Why do we have computation overlap? 1. Users rarely start writing their analytics scripts from scratch, rather they start from other people’s scripts and extend/modify them to suit their purpose. 2. There is a data producer/consumer model, where multiple different consumers process the same inputs, and they often end up duplciating the same (partial or full) post-processing over those inputs.

Sort and exchange (shuffle) constitue the top two most overlapping computations. Observation is impact of computation reuse is very skewed — relatively few redumdancies have high frequencies, and relatively few redundancies have high computation/storage cost.

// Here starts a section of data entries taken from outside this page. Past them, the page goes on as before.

First-principles data

A free-standing 1.84 nm thick (111) film of CoSi2 [Fm-3m] (18 atomic layers, both faces Si-terminated and cut 0.77 Å above the next Co layer, with 8.2 H atoms/nm² adsorbed in an ordered layer on the top face, 300 K, current along [1-21]) was studied in r2SCAN meta-GGA (remark: not checked against measurements), where its ballistic-limit G/W equals 16.5 G₀/nm, its area-specific ballistic conductance G_bal/A equals 0.695 ×10¹⁵ S/m², its ballistic conductance per area normalized to the bulk value equals 0.856, its bulk-normalized conductivity (CRTA, same τ as bulk) equals 0.689 and its fraction of the adsorbate-free film's ballistic conductance along the same lattice direction equals 0.855.

Within DFT-LDA, wurtzite Al0.75Sc0.25N alloyed with Ga at 8.33% of the cation sites (unstressed, one Al32Sc12Ga4N48 SQS, uniform polarity inversion across the flat-layer hexagonal state) (remark: not checked against measurements) is found to have an energy barrier for polarization reversal of 101.2 meV per formula unit and a relative energy of the reversed state (initial state = 0, dopants not redistributed) of 4.7 meV per formula unit.

Within r2SCAN meta-GGA, an Y-on-Si substitution in zinc-blende SiGe (atomically ordered alloy, net magnetization 1 μB/cell (q = 0), 0 μB/cell (q = -1)) (remark: such barriers missed their lab check, and real ones can be far lower) is found to have a Marcus activation energy for hole capture by the defect in charge state -1 of 0.00 eV.

vacancy-compensated Ca-doped Pca2₁ Hf0.5Zr0.5O2, Ca on 3.12% of cation sites and vacancies on 1.56% of O sites ((001) film, -2% biaxial strain, one Zr16Hf15CaO63 SQS) was studied in r2SCAN+rVV10, where its effective coordination number of calcium equals 5.9, its average bond length of Ca equals 2.277 Å, its effective coordination number of hafnium equals 6.7, its average bond length of Hf equals 2.113 Å, its effective coordination number of zirconium equals 6.7 and its average bond length of Zr equals 2.128 Å.

MoCl5 adsorbed on a full inhibitor layer of 3-hexyne (bound by hexyne + H* → C6H11*; 2.7 per nm²) on amorphous TiO2 film surface with an areal OH density of 4.1/nm² (A = 1.46 nm² per cell) was studied in r2SCAN+rVV10 (remark: one patch of a glass that a learned potential made), where its nearest-neighbour distance from the molecule's Cl to surface Ti equals 2.94 Å, its Δz of the precursor's Mo from the undisturbed layer's top heavy atom, positive above it equals -1.5 Å and its Bader charge of the adsorbate equals -0.62 e.

Within r2SCAN + spin-orbit coupling, Li2Ga [Cmcm] (crystal structure from r2SCAN, cell edges c, a, b in order of increasing length) is found to have a Fermi velocity averaged over the Fermi surface of 9.43 ×10⁵ m/s.

Within r2SCAN meta-GGA, Cr_Ta at the unstable stacking fault along the 1/2[1-11] slip path on (110) in Ta [Im-3m] (remark: not checked against measurements) is found to have a ΔE_seg (site adjacent to the fault plane, nearest position, negative = segregation favored) of 0.037 eV, a segregation energy at the lowest-energy site near the fault (negative = bound) of 0.016 eV and a change in fault energy per 1% of sites, estimated for a dilute random solid solution of 4.2 mJ/m².

gaseous IrF (name: iridium monofluoride) was studied in binary-encounter-Bethe (BEB) theory on Hartree-Fock orbitals with an ωB97M-V threshold (remark: not checked against measurements; its ionization threshold is unsure; Hartree-Fock's electronic state may differ from DFT's), where its 70 eV total electron ionisation (EI) cross-section equals 6.37 Å², its 100 eV total electron ionisation (EI) cross-section equals 6.40 Å², its 200 eV total electron ionisation (EI) cross-section equals 5.42 Å², its 500 eV total electron ionisation (EI) cross-section equals 3.39 Å² and its 1000 eV total electron ionisation (EI) cross-section equals 2.11 Å².

the aqueous speciation reaction [As(OH)3] + C2H4O2 = [As(C2H3O2)(OH)2] + H2O (ligand, in any protonation state: acetate) was studied in ωB97M-V/SMD//B3LYP-D4 with 12 explicit outer waters plus a DLPNO-CCSD(T) correction found without them (remark: not checked against measurements, and ωB97M-V/SMD's mean absolute error on binding constants is 1.8 log units; a structure keeps a stray imaginary mode), where its log_10 K (25 °C) equals -0.5.

O substituting for Ni in an off-center position in Ni2Si [Pnma] (Ni 4c site with nearest-neighbor Si at 2.29 Å) was studied in RPBE (remark: not checked against measurements), where its E_f − E_f,min for O sites, Ni-rich limit bounded by zero native defect formation energy equals 0.09 eV, its E_f − E_f,min for O sites, Si-rich limit bounded by zero native defect formation energy equals 0.04 eV and its formation energy above that of the most favorable O site, for chemical potentials at the middle of their allowed range equals 0.04 eV.

Within r2SCAN+rVV10, AlMe adsorbed on α-cristobalite SiO2(101) with 4.9 single silanols per nm² (non-dissociative adsorption, θ = 0.61 nm⁻²) is found to have a shortest adsorbate–surface Al–O distance of 2.23 Å, a largest change in aluminum-carbon bond length on adsorption of 0.019 Å and a largest change in carbon-hydrogen bond length on adsorption of 0.003 Å.

Within DFT-LDA, wurtzite GaN co-doped with Zn (8.33% of cation sites) and Zr (8.33% of cation sites) (unstressed single-domain crystal, disorder represented by a single Ga40Zn4Zr4N48 quasirandom cell) (remark: not checked against measurements) is found to have an elastic constant C11 of 329 GPa, an elastic constant C12 of 141 GPa, an elastic constant C13 of 112 GPa, an elastic constant C33 of 338 GPa and an elastic constant C44 of 83 GPa.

DFT results

Task: estimate the DFT (r2SCAN) result for a freestanding 0.47-nm-thick (110)-oriented thin film of cubic Nb in Im-3m, no. 229 (2 atomic layers).
Answer: DOS at EF 1.41 states/(eV atom)

Q: What does DFT (r2SCAN) give for the Pd_Si-H_i associate in Si-I (charge 0, C1 symmetry, local vibrational mode: the 2nd highest of 2, mainly a stretch of Si-H) (remark: less sure, as it changed much in a smaller cell)?
A: The ν_harm is 1020 cm-1, the harmonic vibrational frequency of the deuterated defect (H → D) is 741 cm-1 and the wavenumber ν̃ in the harmonic approximation (Si-30 replacing one Si-28 atom 1.71 Å away from the defect's H) is 1018 cm-1.

Q: What does r²SCAN + defect scattering theory give for Cr_Au in cubic Au in Fm-3m, no. 225 (remark: the functionals differ widely)?
A: The dρ_0/dc (c → 0) is 1.93 μΩ cm per at.%.

Q: What does DFT (PBEsol) give for monoclinic (P21/c) ZrO2 with Y on 6.25% of the cation sites and compensating vacancies on 1.56% of the O sites (clamped to the polar phase's (111) plane at +1% biaxial strain, in its own lowest orientation, one quasi-random Zr30Y2O63 cell) (remark: not checked against measurements)?
A: The energy difference from the polar Pca2_1 film, E − E_film(Pca2_1) is 27.7 meV per formula unit.

Task: estimate the PBE0-D3(BJ)//ωB97X-D3(BJ) result for gaseous MoF2Cl⁻ (quintet, anion of: chlorodifluoromolybdenum).
Answer: ΔE_elec(triplet − quintet) 0.49 eV

Task: estimate the DFT (r2SCAN) result for Ni_Ga in beta-Ga2O3 (on the 4i site with 6 O neighbours at a mean 2.00 Å).
Answer: net atomic charge of Ni from Bader analysis, defect charge state +1 1.60 e, net atomic charge of Ni from Bader analysis, defect charge state 0 1.50 e and net atomic charge of Ni from Bader analysis, defect charge state -1 1.32 e

Task: estimate the r²SCAN with HSE06 band edges result for Ti_B in monoclinic Al7BN8 in Cm, no. 8 (an ordered alloy, with the pure elements as reservoirs) (remark: not converged with the cell's size; not checked against measurements).
Answer: formation energy for EF in the middle of the band gap -2.58 eV and most stable charge state with the Fermi level at midgap 1 e

Q: What does PBE0-D3(BJ)//ωB97X-D3(BJ) give for the gas-phase dissociative ionization e⁻ + AlH2(NMe2) → AlH2 + NMe2⁺ + 2 e⁻ (remark: not checked against measurements; a ground state's spin is unsure; the ion is taken intact, though it has a lower isomer)?
A: The thermodynamic threshold (T = 0 K) is 12.53 eV.

Q: What does HSE06 on r²SCAN+rVV10 geometries give for a free-standing (010) film of 6 cation layers cut from non-polar orthorhombic (Pbcn) Hf0.5Zr0.5O2 (indexed on a 4.9 × 5.7 × 5.2 Å cell, Hf and Zr in alternate planes, with 2 H2O taken up on each face per 26 Å² cell) (remark: not checked against measurements; it may have no barrier to the lower form; sensitive to the arrangement of H; only metastable)?
A: The magnitude of the vacuum-level offset between the two faces is 0.58 eV and the ionisation energy change ΔIE from the bare film (bulk band-edge reference, two-face average) is -1.27 eV.

Task: estimate the PBE0-D3(BJ)/SMD//B3LYP-D4 with no outer waters and a literature proton hydration energy result for the reaction [AsO2(HO2)2]⁻ + H2O ⇌ [AsO2(HO2)2(OH)]²⁻ + H⁺ in aqueous solution (ligand, in any protonation state: peroxide) (remark: the same calculation in ωB97M-V/SMD missed its lab check; the method's mean absolute error on like measurements is 4.1 log units).
Answer: ionisation constant pKa at 25 °C 14.1

Task: estimate the harmonic transition-state theory on r²SCAN+rVV10//rev-vdW-DF2 result for the reaction ScCp2* + AlH3Cl* → ScHCp2* + AlH2Cl* on Al/Sc-terminated Al3Sc(111) (remark: the same calculation in rev-vdW-DF2 missed its lab check on barriers; only an estimate, as no saddle converged).
Answer: log₁₀(k1/s⁻¹), forward step, per site with θ = 1 for each adsorbed reactant, T = 200 °C 12.2, log₁₀(k1/s⁻¹), forward step, per site with θ = 1 for each adsorbed reactant, T = 300 °C 12.2, log₁₀(k1/s⁻¹), forward step, per site with θ = 1 for each adsorbed reactant, T = 400 °C 12.2 and base-10 logarithm of the per-site reverse rate constant in s⁻¹ at 300 °C and unit coverages 8.3

Task: estimate the DFT (r2SCAN) result for LiNbO3 in R3c (LiNbO3-type structure, in compression along [2-1-10], other stresses relaxed) (remark: on a coarse k-mesh that may miss the band edges).
Answer: Eg at the highest stress reached with r2SCAN 3.42 eV

Task: estimate the DFT (r2SCAN) result for an isolated [001] nanowire with a diameter of 0.77 nm, made of tetragonal MoSi2 (molybdenum silicide) in I4/mmm, no. 139 (27 atoms per repeat, as Mo9Si18).
Answer: average bond length change upon relaxation from the ideal cut -1.7 % and greatest width of the nanowire between atomic centres 6.2 Å

Q: What does LAK + Boltzmann transport with a constant mean free path give for filled Re3B-type V3PN (r2SCAN structure, axes a < c < b) (remark: not checked against measurements)?
A: The Δρ⊥/ρ0 (orbital, averaged over three axes, Bλ = 100 T·nm) is 1.6 %, the Δρ⊥/ρ0 (orbital, averaged over three axes, Bλ = 1000 T·nm) is 42 %, the three-axis-averaged longitudinal orbital magnetoresistance at Bλ = 100 T·nm is 0.50 % and the three-axis-averaged longitudinal orbital magnetoresistance at Bλ = 1000 T·nm is 12 %.

Task: estimate the HSE06-D3(BJ)//r²SCAN+rVV10 result for the reaction OH* + Hhfac → hfac* + H2O (Hhfac = hexafluoroacetylacetone (enol)) on amorphous SiO2 with 4.1 OH per nm² (1.45 nm² cell) (remark: r2SCAN+rVV10 missed its lab check on barriers; one patch of a glass that a learned potential made; the slab has a lower form).
Answer: reaction barrier from the adsorbed state 1.27 eV and apparent activation energy relative to the separated reactants 0.43 eV

Task: estimate the HSEsol result for Cu_In in bixbyite In2O3 (in its lowest form at each charge) (remark: the supercell may bias an open shell's anisotropy; not checked against measurements).
Answer: minimum eigenvalue of the elastic dipole tensor P(q = -1), electron chemical potential at the VBM (positive for a defect that expands the host) -7.0 eV, middle of the three eigenvalues of the elastic dipole P, charge state q = -1, Fermi level pinned at the VBM, P > 0 for expansion -3.1 eV and most positive principal value of the elastic dipole tensor for charge state -1, Fermi level pinned at the VBM (positive for an expansive defect) -0.8 eV

Q: What does hybrid DFT (HSE06) give for an N vacancy near the interface of Si3N4 on the polar faces of GaN (6.0 Å into the GaN from interface 2, the N face, (000-1), of GaN against Si3N4, at a site bonded to 4 Ga) (remark: one site in one model; this method missed its lab check)?
A: The Fermi level position above the GaN VBM where the stable charge state changes between +3 and +1 is 0.37 eV, the trap level (+3/+1) below EC of GaN is 2.84 eV, the (+3/+1) charge transition level above the VBM of amorphous Si3N4 is 0.13 eV, the (+3/+1) charge transition level below the CBM of amorphous Si3N4 is 4.31 eV, the Fermi level position above the GaN VBM where the stable charge state changes between +1 and 0 is 3.03 eV and the trap level (+1/0) below EC of GaN is 0.18 eV.

Task: estimate the rev-vdW-DF2 result for the reaction HfCpN* → HfN* + (Cp)* on Hf/N-terminated HfN(100) (remark: this method missed its lab check; the program warned about an electronic state; DFT didn't follow the whole path).
Answer: activation barrier relative to the adsorbed reactant 0.86 eV

Q: What does optB88-vdW on rev-vdW-DF2 geometries give for an ordered monolayer of the aminosilane C22H49NSi (O-H* + R-SiMe2(NMe2) → O-SiMe2R* + HNMe2, R = octadecyl) on 4H-SiC(0001), with one OH on each top Si atom (2.04 molecules per nm², 1 per cell) (remark: not checked against measurements; on the hexagonally stacked one of this polytype's two terraces)?
A: The reaction energy per molecule relative to the uncoated surface and gas-phase molecules (negative = favorable) is -2.24 eV.

Task: estimate the ωB97M-V//r²SCAN+rVV10 result for the reaction Ru(CO)3(dmbd·H)* + H2 → RuH(CO)3* + dmbd·H2 on amorphous Ta2O5 with 4.7 OH per nm², carrying the product of O-H* + Ru(dmbd)(CO)3 → O-Ru(CO)3(dmbd·H)* (1.27 nm² cell) (remark: not checked against measurements; one patch of a glass that a learned potential made; the precursor's own reaction is doubtful; the slab has a lower form).
Answer: E(adsorbed products) − E(separated reactants) -0.27 eV, overall reaction energy, separated reactants to separated products 0.75 eV, reaction energy between isolated reactants and isolated products, surface annealed 0.47 eV and byproduct desorption energy, E_des 1.02 eV

Task: estimate the r²SCAN ΔSCF on r²SCAN+rVV10 geometries result for a C atom (bonded to 3 H and C; one of 2 alike) of intact adsorbed 3-hexyne on bare TiN(100) surface (coverage 0.86 per nm²) (remark: its lab check passed, but had no case like this; a bond of the surface opens; the hole is probably overscreened in this small cell).
Answer: BE(C 1s) relative to the Fermi edge with single-line experimental calibration 285.75 eV

Task: estimate the PBE0-D3(BJ)//ωB97X-D3(BJ) result for the gas-phase dissociation ZnEt(NEtMe) → ZnEt + NEtMe (remark: not checked against measurements).
Answer: bond dissociation energy at 0 K 2.79 eV

Q: What does DFT (r2SCAN) give for the N_O-V_O associate in cubic MgO (magnesium oxide) in Fm-3m, no. 225 (charge +1, atom: O with 6 Mg at 2.07 to 2.19 Å, 2.9 Å from the defect)?
A: The QTAIM atomic charge of O in the ground state is -1.67 e and the Bader charge difference Δq of O (defective minus pristine crystal) is 0.00 e.

Q: What does HSE06 on r²SCAN geometries give for an In atom (bonded to 5 O at 2.09 to 2.22 Å) in amorphous InGaZnO4 (defect-free, quenched sample 5) (remark: such values missed their lab check, which had only other elements; a learned potential made the glass)?
A: The indium-115 quadrupolar coupling C_Q is 286 MHz.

1. SnGe<sub>5</sub> (P3m1, No. 156), Mn atom occupying a Sn lattice site, site fraction 1/4: PBE a-axis lattice constant 4.117 Å, unit cell dimension c 10.31 Å, average of the 4 shortest interatomic distances from the doping site 2.448 Å, relative change in mean atomic volume -2.729 %
2. MgCd<sub>3</sub>Se<sub>2</sub>Te<sub>2</sub> (Pm, No. 6): PBEsol a-axis lattice constant 7.249 Å, unit cell dimension b 4.440 Å, unit cell dimension c 7.662 Å
3. FeNi2Ge (P4/mmm), Bi substituting for Ge, 12.5% Bi: PBEsol (remark: not the ground state) a-axis lattice constant 3.569 Å, unit cell dimension c 3.605 Å, average of the 12 shortest interatomic distances from the doping site 2.628 Å, relative change in mean atomic volume 2.752 %
4. GaAlNAs (Pmc2<sub>1</sub>, No. 26), O atom occupying a N lattice site, with 12.5% oxygen: PBE a-axis lattice constant 3.595 Å, unit cell dimension b 6.253 Å, unit cell dimension c 5.893 Å, average of the 4 shortest interatomic distances from the doping site 2.091 Å, relative change in mean atomic volume 0.887 %
5. nitratine (NaNO<sub>3</sub>) (R-3c, No. 167), Zn atom occupying a Na lattice site, site fraction 1/8: PBEsol a-axis lattice constant 5.018 Å, unit cell dimension c 16.46 Å, average of the 6 shortest interatomic distances from the doping site 2.138 Å, relative change in mean atomic volume -3.548 %
6. Hf<sub>3</sub>S<sub>4</sub>Se<sub>2</sub>, Br atom occupying a S lattice site (site 1 of 2) in a sheet, with 25% bromine: PBEsol a-axis lattice constant 3.618 Å, unit cell dimension b 18.85 Å, out-of-plane distance between the outermost atoms 3.214 Å, average of the 3 shortest interatomic distances from the doping site 2.781 Å, relative change in area per atom -0.530 %
7. PtPdSi<sub>4</sub> (R-3m, No. 166): PBE a-axis lattice constant 4.368 Å, unit cell dimension c 17.10 Å, theoretical density 7.295 g/cm^3, mean nearest-neighbor separation 2.523 Å, closest atom–atom distance 2.517 Å
8. D019 MgCd3 (P63/mmc): PBE a-axis lattice constant 6.285 Å, unit cell dimension c 5.121 Å [experiment: a = 6.2, c = 5.1 Å (D0_19)]
9. VNbO<sub>5</sub> (Pm, No. 6): PBEsol a-axis lattice constant 3.773 Å, unit cell dimension b 3.610 Å, unit cell dimension c 6.420 Å, theoretical density 4.342 g/cm^3, mean nearest-neighbor separation 1.805 Å, avg. distance from V to its 6 NNs 1.901 Å
10. gamma-Ge<sub>3</sub>N<sub>4</sub> (Fd-3m, No. 227), Zr atom occupying a Ge lattice site (6-fold site), site fraction 1/12: PBEsol a-axis lattice constant 8.332 Å, average of the 6 shortest interatomic distances from the doping site 2.131 Å, relative change in mean atomic volume 3.083 %
11. TaNb<sub>3</sub>CN<sub>3</sub> (Pmm2, No. 25): PBEsol a-axis lattice constant 2.853 Å, unit cell dimension b 2.959 Å, unit cell dimension c 10.22 Å
12. Nb<sub>5</sub>C<sub>2</sub>N<sub>3</sub> (Cm, No. 8), Ta atom occupying a Nb lattice site (site 3 of 5), site fraction 1/15: PBE a-axis lattice constant 7.744 Å, unit cell dimension b 2.999 Å, unit cell dimension c 10.05 Å, average of the 6 shortest interatomic distances from the doping site 2.239 Å, relative change in mean atomic volume -0.009 %
13. Sc2CdS4 (I41/amd), Ca substituting for Cd, 1 in 4: PBEsol a-axis lattice constant 7.583 Å, unit cell dimension c 10.75 Å, average of the 4 shortest interatomic distances from the doping site 2.612 Å, relative change in mean atomic volume 1.694 %
14. YSc2In2N5 (Immm), Si substituting for N (next to 2 In and 4 Sc), 20% Si: PBE a-axis lattice constant 3.228 Å, unit cell dimension b 5.696 Å, unit cell dimension c 16.67 Å, average of the 6 shortest interatomic distances from the doping site 2.782 Å, relative change in mean atomic volume 19.59 %
15. Hf<sub>2</sub>S<sub>3</sub>Se (P3m1, No. 156): PBE+D3(BJ) a-axis lattice constant 3.540 Å, unit cell dimension c 12.20 Å
16. Cd<sub>8</sub>Zn<sub>4</sub>Se<sub>5</sub>S<sub>3</sub>Te<sub>4</sub> (P1, No. 1), Au atom occupying a Cd lattice site (site 5 of 8), with 6.25% gold: PBEsol a-axis lattice constant 8.068 Å, unit cell dimension b 8.374 Å, unit cell dimension c 11.03 Å, average of the 4 shortest interatomic distances from the doping site 2.685 Å, relative change in mean atomic volume -0.971 %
Calculated properties

silicon (100)-(2×1) surface with one NH2 group and one hydrogen atom per dimer and the groups lined up on one side of the row, band of the antisymmetric Hf-Cl stretch of Cl bonded to Hf (mixed with the motion of the slab's own bonds; one mode per cell) at the reacting site after the step N-H* + HfCl4 → N-HfCl3* + HCl, in-plane cell area of 1.2 nm² by r2SCAN+rVV10 (remark: the product may have lower forms) → average bond length for the stretching mode 2.406 Å, bond-projected interatomic force constant in Cartesian coordinates 9.0 eV/Å²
{"compound": "individual Mo atom on an uncovered NiAl(110) substrate", "method": "r2SCAN+rVV10", "remark": "functionals disagree on its spin", "shortest distance to an Ni atom at the transition state of the lowest-barrier hop [Å]": 2.40, "elevation above the unadsorbed surface's outermost atom at the activated state of the easiest hop [Å]": 1.98, "q_Bader at the saddle point of the easiest hop [e]": 0.09, "Hirshfeld spin moment (absolute value) of the diffusing adatom at the top of the lowest hopping barrier [Bohr magnetons]": 4.03}
{"compound": "isolated Ru adatom on a pseudomorphic Ni monolayer on Co(0001)", "method": "RPBE", "remark": "the added element's arrangement is assumed", "nearest-neighbor Ni distance at the lowest-energy site [Å]": 2.37, "Δz from the clean surface's topmost atom, at the most stable binding site [Å]": 1.84, "atoms-in-molecules (AIM) charge at the lowest-energy site [e]": 0.01, "absolute value of the Hirshfeld-projected spin moment on the adatom, most stable site [Bohr magnetons]": 2.38, "E_hcp − E_fcc [eV]": -0.083}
Q: What does MS1 give for Sr2MnS2F2 (P-4m2, no. 115)?
A: The largest spin moment on one atom is 4.153 μB.

Q: What does PBEsol give for a (11-20)-oriented HfTiPd4Al2 surface (P-6m2, no. 187) (thickness t = 6.3 Å)?
A: The density of states within about 0.2 eV of the Fermi level is 0.945 states/eV per atom.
Simulation summary

r2SCAN+rVV10 predicts that monoclinic C4H5GdN2O7S (P2_1/c, #14) has a mean Gd Bader volume of 14.1 Å^3, a mean C Bader volume of 7.9 Å^3, a mean O Bader volume of 16.0 Å^3, a mean N Bader volume of 13.9 Å^3, a mean H Bader volume of 3.5 Å^3 and a mean S Bader volume of 3.5 Å^3. r²SCAN predicts that monoclinic Li3Cr2TiSe6 (C2/m, #12) has a mean Li Bader volume of 3.8 Å^3, a mean Cr Bader volume of 10.7 Å^3, a mean Ti Bader volume of 10.5 Å^3 and a mean Se Bader volume of 30.4 Å^3. r²SCAN gives Y2Ni4AgGe3 (P-4m2) a mean Y Bader volume of 15.2 Å^3, a mean Ni Bader volume of 14.8 Å^3, a mean Ag Bader volume of 18.1 Å^3 and a mean Ge Bader volume of 18.2 Å^3. r²SCAN predicts that Ti4Cr2Ge3C3 (C2/c) has a mean Ti Bader volume of 9.1 Å^3, a mean Cr Bader volume of 9.8 Å^3, a mean Ge Bader volume of 20.0 Å^3 and a mean C Bader volume of 12.0 Å^3. r²SCAN gives orthorhombic SrMg2In6 (Immm, #71) a mean Sr Bader volume of 22.4 Å^3, a mean Mg Bader volume of 8.3 Å^3 and a mean In Bader volume of 34.8 Å^3. r2SCAN+rVV10 gives monoclinic Nb2PdSe2S4 (C2/m, #12) a mean Pd Bader volume of 17.2 Å^3, a mean Nb Bader volume of 12.2 Å^3, a mean Se Bader volume of 25.1 Å^3 and a mean S Bader volume of 22.7 Å^3. r²SCAN gives orthorhombic TiNb2Sb (Ama2, #40) a mean Ti Bader volume of 11.8 Å^3, a mean Nb Bader volume of 18.0 Å^3 and a mean Sb Bader volume of 24.8 Å^3. r²SCAN gives B2 NiGa a mean Ni Bader volume of 12.0 Å^3 and a mean Ga Bader volume of 11.8 Å^3.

Automatic; Transparent; Correct; Latency-sensitive; Maximize reuse; Debuggability; Reporting. Two online components: a periodic workload analyzer to mine overlapping computations, and a runtime engine to materialize and resue those computations.

CLOUDVIEWS analyzer

(1) Providing feedback loop for runtime statistics (2) Picking the physical design for the selected views to materialize (3) Determining the expiry of a materialized view (4) Providing a user interface to tune and visualize the workload analysis

We restrict ourselves to common subgraphs, such that we are able to capture precise utility and cost estimates, no post-processing makes gains more predictable.

Physical design

Physical design is important because materialized views with poor physical design end up not being used because the computation savings get over-shadowed by any additional repartitioning or sorting that the system needs to do.

Try to extract physical properties when enumerating them, or infer from children if not available. Pick the most popular set.

Expirty and purging

Longest duration that it gets used by any recurring jobs is a good estimate of the view expiry. Or purge materialized views with minimum utility.

CLOUDVIEWS RUNTIME

Instead of lookup each subgraph, we make one request per job and fetch all overlaps that could be relevant for that job. This is done by creating an inverted index.

When trying to materialize an overlapping computation, it proposes the materialization to the metadata service, and create an exclusive lock to materialize this view.

Also supports view materialization offline.

When signature matches, the optimizer adds an alternate subexpression plan which reads from the materialized view.

Since multiple jobs containing the same overlapping computation could be scheduled concurrently, we deal with this by reordering recurring jobs in the client job submission systems. Pick the shortst job in terms of run time.

Evaludation

Note that view materialization can slow down queries because:

Materialized view read costs could be significant and vairable based on the parallelsim used at runtime
Accurate estimates are propagated only in the subexpression that uses a view and the estimates are still way off in other cases.
There could be additional partitioning or sorting applid by the optimizer to satisfy the required physical properties of the parent subexpressions.
Latency improvements depend on the degree to which the overlap is on the critical path.

Lessons learned

CLOUDVIEWS analyzer can be used as an offline tool. SLA-sensitive jobs can opt-out. We can pick the best physical design and reuse! Users don’t need to worry. Better reliability too — materilization can act as checkpointing. Input data change invalidates the data.

The author has a poster in VLDB ‘19, which shares a similar spirit: with an offline analyzer extract materialization candidates, logs the recurring and strict signatures, and adds two rules: Online Materialization and Computation Reuse.